▸ **Task details**
Only an exact, complete copy of the listing will serve as the answer.

▸ **Given material**
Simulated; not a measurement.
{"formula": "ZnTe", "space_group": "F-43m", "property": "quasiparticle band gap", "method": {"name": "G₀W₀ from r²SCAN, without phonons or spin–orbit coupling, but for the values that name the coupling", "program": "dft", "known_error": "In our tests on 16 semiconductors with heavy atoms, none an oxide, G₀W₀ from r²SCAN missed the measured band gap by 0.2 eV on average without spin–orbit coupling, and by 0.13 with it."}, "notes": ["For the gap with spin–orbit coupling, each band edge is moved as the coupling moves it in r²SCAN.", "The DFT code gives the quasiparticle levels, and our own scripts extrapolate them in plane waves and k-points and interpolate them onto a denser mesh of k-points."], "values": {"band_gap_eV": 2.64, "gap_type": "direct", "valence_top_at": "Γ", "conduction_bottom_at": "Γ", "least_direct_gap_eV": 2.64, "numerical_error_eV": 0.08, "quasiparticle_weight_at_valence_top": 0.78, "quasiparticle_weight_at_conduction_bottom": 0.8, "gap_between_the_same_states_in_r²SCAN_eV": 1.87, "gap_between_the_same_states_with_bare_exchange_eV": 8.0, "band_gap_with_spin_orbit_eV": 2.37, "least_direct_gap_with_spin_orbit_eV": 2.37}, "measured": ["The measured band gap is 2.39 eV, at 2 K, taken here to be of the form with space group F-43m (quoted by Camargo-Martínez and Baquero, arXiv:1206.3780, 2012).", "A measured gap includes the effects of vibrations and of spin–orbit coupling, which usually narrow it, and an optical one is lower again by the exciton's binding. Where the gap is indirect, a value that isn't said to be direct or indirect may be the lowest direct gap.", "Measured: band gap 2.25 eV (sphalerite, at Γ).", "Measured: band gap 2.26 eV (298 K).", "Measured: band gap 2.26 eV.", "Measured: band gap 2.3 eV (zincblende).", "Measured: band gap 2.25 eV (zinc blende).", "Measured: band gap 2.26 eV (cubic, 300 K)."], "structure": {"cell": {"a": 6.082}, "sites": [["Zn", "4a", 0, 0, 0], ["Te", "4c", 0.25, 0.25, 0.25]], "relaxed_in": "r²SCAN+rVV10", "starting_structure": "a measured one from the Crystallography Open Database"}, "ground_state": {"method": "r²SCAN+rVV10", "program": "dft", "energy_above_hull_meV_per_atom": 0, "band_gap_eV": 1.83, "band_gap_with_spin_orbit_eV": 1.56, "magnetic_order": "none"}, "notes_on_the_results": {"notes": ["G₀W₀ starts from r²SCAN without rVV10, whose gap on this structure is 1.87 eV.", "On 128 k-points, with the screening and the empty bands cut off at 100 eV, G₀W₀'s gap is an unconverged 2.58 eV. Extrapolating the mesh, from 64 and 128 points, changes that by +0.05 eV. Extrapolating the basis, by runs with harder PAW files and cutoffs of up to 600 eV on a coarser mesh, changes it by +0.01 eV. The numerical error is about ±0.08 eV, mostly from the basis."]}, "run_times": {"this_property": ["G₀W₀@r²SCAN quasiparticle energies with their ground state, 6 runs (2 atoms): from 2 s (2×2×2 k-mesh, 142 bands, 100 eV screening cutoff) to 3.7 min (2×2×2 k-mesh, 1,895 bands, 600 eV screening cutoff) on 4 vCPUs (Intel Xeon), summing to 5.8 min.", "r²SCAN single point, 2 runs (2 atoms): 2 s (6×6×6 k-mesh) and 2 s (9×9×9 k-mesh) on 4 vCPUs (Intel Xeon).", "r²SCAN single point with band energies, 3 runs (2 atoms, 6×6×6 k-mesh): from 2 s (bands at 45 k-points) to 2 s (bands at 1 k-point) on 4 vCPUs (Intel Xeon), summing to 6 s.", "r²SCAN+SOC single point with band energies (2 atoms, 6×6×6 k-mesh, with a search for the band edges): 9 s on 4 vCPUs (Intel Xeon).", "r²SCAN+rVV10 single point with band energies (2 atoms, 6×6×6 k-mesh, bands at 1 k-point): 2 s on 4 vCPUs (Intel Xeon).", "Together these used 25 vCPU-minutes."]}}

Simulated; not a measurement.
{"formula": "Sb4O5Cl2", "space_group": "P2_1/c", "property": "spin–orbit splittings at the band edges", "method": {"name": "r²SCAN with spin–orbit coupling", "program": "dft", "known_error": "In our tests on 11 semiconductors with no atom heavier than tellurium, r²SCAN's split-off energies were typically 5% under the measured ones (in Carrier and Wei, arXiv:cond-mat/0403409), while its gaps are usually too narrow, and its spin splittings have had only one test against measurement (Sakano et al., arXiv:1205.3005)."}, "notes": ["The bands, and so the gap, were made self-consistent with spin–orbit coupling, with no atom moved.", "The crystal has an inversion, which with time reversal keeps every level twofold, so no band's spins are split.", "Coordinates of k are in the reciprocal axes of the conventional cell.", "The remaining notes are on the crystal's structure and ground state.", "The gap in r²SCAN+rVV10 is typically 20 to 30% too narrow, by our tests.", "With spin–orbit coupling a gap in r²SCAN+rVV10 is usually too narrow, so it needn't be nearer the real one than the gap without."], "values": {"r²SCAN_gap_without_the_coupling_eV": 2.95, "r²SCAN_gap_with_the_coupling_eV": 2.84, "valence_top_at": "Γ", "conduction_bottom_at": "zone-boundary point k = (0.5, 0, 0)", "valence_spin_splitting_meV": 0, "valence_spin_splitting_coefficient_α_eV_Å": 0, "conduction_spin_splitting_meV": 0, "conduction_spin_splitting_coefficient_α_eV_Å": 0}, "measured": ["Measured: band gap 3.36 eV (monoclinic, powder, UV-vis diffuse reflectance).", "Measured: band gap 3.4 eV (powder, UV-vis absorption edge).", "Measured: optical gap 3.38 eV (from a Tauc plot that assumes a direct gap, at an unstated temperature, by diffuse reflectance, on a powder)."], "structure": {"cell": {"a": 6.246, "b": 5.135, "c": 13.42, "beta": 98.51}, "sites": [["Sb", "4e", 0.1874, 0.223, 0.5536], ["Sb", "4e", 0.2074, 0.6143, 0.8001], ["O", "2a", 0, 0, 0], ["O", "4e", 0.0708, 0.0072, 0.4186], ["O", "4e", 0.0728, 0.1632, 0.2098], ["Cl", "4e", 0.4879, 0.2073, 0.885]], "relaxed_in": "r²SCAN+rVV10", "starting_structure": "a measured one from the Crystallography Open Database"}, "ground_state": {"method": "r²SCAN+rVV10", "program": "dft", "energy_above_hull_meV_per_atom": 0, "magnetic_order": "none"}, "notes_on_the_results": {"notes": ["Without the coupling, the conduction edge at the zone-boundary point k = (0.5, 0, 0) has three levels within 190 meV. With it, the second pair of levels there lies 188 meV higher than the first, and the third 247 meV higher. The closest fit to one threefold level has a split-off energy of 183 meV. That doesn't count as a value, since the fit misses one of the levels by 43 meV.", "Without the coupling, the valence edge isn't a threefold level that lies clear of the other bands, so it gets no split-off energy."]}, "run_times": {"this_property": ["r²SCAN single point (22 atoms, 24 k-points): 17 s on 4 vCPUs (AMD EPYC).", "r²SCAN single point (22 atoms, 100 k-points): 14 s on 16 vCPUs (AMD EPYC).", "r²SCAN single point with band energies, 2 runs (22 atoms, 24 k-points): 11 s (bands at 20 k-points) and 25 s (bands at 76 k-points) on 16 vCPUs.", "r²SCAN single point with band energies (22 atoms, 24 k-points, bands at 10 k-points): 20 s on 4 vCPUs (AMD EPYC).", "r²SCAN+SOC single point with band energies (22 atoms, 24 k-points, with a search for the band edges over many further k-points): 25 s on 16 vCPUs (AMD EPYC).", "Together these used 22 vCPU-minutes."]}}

▸ **Worked solution**
Simulated; not a measurement.
{"formula": "ZnTe", "space_group": "F-43m", "property": "quasiparticle band gap", "method": {"name": "G₀W₀ from r²SCAN, without phonons or spin–orbit coupling, but for the values that name the coupling", "program": "dft", "known_error": "In our tests on 16 semiconductors with heavy atoms, none an oxide, G₀W₀ from r²SCAN missed the measured band gap by 0.2 eV on average without spin–orbit coupling, and by 0.13 with it."}, "notes": ["For the gap with spin–orbit coupling, each band edge is moved as the coupling moves it in r²SCAN.", "The DFT code gives the quasiparticle levels, and our own scripts extrapolate them in plane waves and k-points and interpolate them onto a denser mesh of k-points."], "values": {"band_gap_eV": 2.64, "gap_type": "direct", "valence_top_at": "Γ", "conduction_bottom_at": "Γ", "least_direct_gap_eV": 2.64, "numerical_error_eV": 0.08, "quasiparticle_weight_at_valence_top": 0.78, "quasiparticle_weight_at_conduction_bottom": 0.8, "gap_between_the_same_states_in_r²SCAN_eV": 1.87, "gap_between_the_same_states_with_bare_exchange_eV": 8.0, "band_gap_with_spin_orbit_eV": 2.37, "least_direct_gap_with_spin_orbit_eV": 2.37}, "measured": ["The measured band gap is 2.39 eV, at 2 K, taken here to be of the form with space group F-43m (quoted by Camargo-Martínez and Baquero, arXiv:1206.3780, 2012).", "A measured gap includes the effects of vibrations and of spin–orbit coupling, which usually narrow it, and an optical one is lower again by the exciton's binding. Where the gap is indirect, a value that isn't said to be direct or indirect may be the lowest direct gap.", "Measured: band gap 2.25 eV (sphalerite, at Γ).", "Measured: band gap 2.26 eV (298 K).", "Measured: band gap 2.26 eV.", "Measured: band gap 2.3 eV (zincblende).", "Measured: band gap 2.25 eV (zinc blende).", "Measured: band gap 2.26 eV (cubic, 300 K)."], "structure": {"cell": {"a": 6.082}, "sites": [["Zn", "4a", 0, 0, 0], ["Te", "4c", 0.25, 0.25, 0.25]], "relaxed_in": "r²SCAN+rVV10", "starting_structure": "a measured one from the Crystallography Open Database"}, "ground_state": {"method": "r²SCAN+rVV10", "program": "dft", "energy_above_hull_meV_per_atom": 0, "band_gap_eV": 1.83, "band_gap_with_spin_orbit_eV": 1.56, "magnetic_order": "none"}, "notes_on_the_results": {"notes": ["G₀W₀ starts from r²SCAN without rVV10, whose gap on this structure is 1.87 eV.", "On 128 k-points, with the screening and the empty bands cut off at 100 eV, G₀W₀'s gap is an unconverged 2.58 eV. Extrapolating the mesh, from 64 and 128 points, changes that by +0.05 eV. Extrapolating the basis, by runs with harder PAW files and cutoffs of up to 600 eV on a coarser mesh, changes it by +0.01 eV. The numerical error is about ±0.08 eV, mostly from the basis."]}, "run_times": {"this_property": ["G₀W₀@r²SCAN quasiparticle energies with their ground state, 6 runs (2 atoms): from 2 s (2×2×2 k-mesh, 142 bands, 100 eV screening cutoff) to 3.7 min (2×2×2 k-mesh, 1,895 bands, 600 eV screening cutoff) on 4 vCPUs (Intel Xeon), summing to 5.8 min.", "r²SCAN single point, 2 runs (2 atoms): 2 s (6×6×6 k-mesh) and 2 s (9×9×9 k-mesh) on 4 vCPUs (Intel Xeon).", "r²SCAN single point with band energies, 3 runs (2 atoms, 6×6×6 k-mesh): from 2 s (bands at 45 k-points) to 2 s (bands at 1 k-point) on 4 vCPUs (Intel Xeon), summing to 6 s.", "r²SCAN+SOC single point with band energies (2 atoms, 6×6×6 k-mesh, with a search for the band edges): 9 s on 4 vCPUs (Intel Xeon).", "r²SCAN+rVV10 single point with band energies (2 atoms, 6×6×6 k-mesh, bands at 1 k-point): 2 s on 4 vCPUs (Intel Xeon).", "Together these used 25 vCPU-minutes."]}}

Simulated; not a measurement.
{"formula": "Sb4O5Cl2", "space_group": "P2_1/c", "property": "spin–orbit splittings at the band edges", "method": {"name": "r²SCAN with spin–orbit coupling", "program": "dft", "known_error": "In our tests on 11 semiconductors with no atom heavier than tellurium, r²SCAN's split-off energies were typically 5% under the measured ones (in Carrier and Wei, arXiv:cond-mat/0403409), while its gaps are usually too narrow, and its spin splittings have had only one test against measurement (Sakano et al., arXiv:1205.3005)."}, "notes": ["The bands, and so the gap, were made self-consistent with spin–orbit coupling, with no atom moved.", "The crystal has an inversion, which with time reversal keeps every level twofold, so no band's spins are split.", "Coordinates of k are in the reciprocal axes of the conventional cell.", "The remaining notes are on the crystal's structure and ground state.", "The gap in r²SCAN+rVV10 is typically 20 to 30% too narrow, by our tests.", "With spin–orbit coupling a gap in r²SCAN+rVV10 is usually too narrow, so it needn't be nearer the real one than the gap without."], "values": {"r²SCAN_gap_without_the_coupling_eV": 2.95, "r²SCAN_gap_with_the_coupling_eV": 2.84, "valence_top_at": "Γ", "conduction_bottom_at": "zone-boundary point k = (0.5, 0, 0)", "valence_spin_splitting_meV": 0, "valence_spin_splitting_coefficient_α_eV_Å": 0, "conduction_spin_splitting_meV": 0, "conduction_spin_splitting_coefficient_α_eV_Å": 0}, "measured": ["Measured: band gap 3.36 eV (monoclinic, powder, UV-vis diffuse reflectance).", "Measured: band gap 3.4 eV (powder, UV-vis absorption edge).", "Measured: optical gap 3.38 eV (from a Tauc plot that assumes a direct gap, at an unstated temperature, by diffuse reflectance, on a powder)."], "structure": {"cell": {"a": 6.246, "b": 5.135, "c": 13.42, "beta": 98.51}, "sites": [["Sb", "4e", 0.1874, 0.223, 0.5536], ["Sb", "4e", 0.2074, 0.6143, 0.8001], ["O", "2a", 0, 0, 0], ["O", "4e", 0.0708, 0.0072, 0.4186], ["O", "4e", 0.0728, 0.1632, 0.2098], ["Cl", "4e", 0.4879, 0.2073, 0.885]], "relaxed_in": "r²SCAN+rVV10", "starting_structure": "a measured one from the Crystallography Open Database"}, "ground_state": {"method": "r²SCAN+rVV10", "program": "dft", "energy_above_hull_meV_per_atom": 0, "magnetic_order": "none"}, "notes_on_the_results": {"notes": ["Without the coupling, the conduction edge at the zone-boundary point k = (0.5, 0, 0) has three levels within 190 meV. With it, the second pair of levels there lies 188 meV higher than the first, and the third 247 meV higher. The closest fit to one threefold level has a split-off energy of 183 meV. That doesn't count as a value, since the fit misses one of the levels by 43 meV.", "Without the coupling, the valence edge isn't a threefold level that lies clear of the other bands, so it gets no split-off energy."]}, "run_times": {"this_property": ["r²SCAN single point (22 atoms, 24 k-points): 17 s on 4 vCPUs (AMD EPYC).", "r²SCAN single point (22 atoms, 100 k-points): 14 s on 16 vCPUs (AMD EPYC).", "r²SCAN single point with band energies, 2 runs (22 atoms, 24 k-points): 11 s (bands at 20 k-points) and 25 s (bands at 76 k-points) on 16 vCPUs.", "r²SCAN single point with band energies (22 atoms, 24 k-points, bands at 10 k-points): 20 s on 4 vCPUs (AMD EPYC).", "r²SCAN+SOC single point with band energies (22 atoms, 24 k-points, with a search for the band edges over many further k-points): 25 s on 16 vCPUs (AMD EPYC).", "Together these used 22 vCPU-minutes."]}}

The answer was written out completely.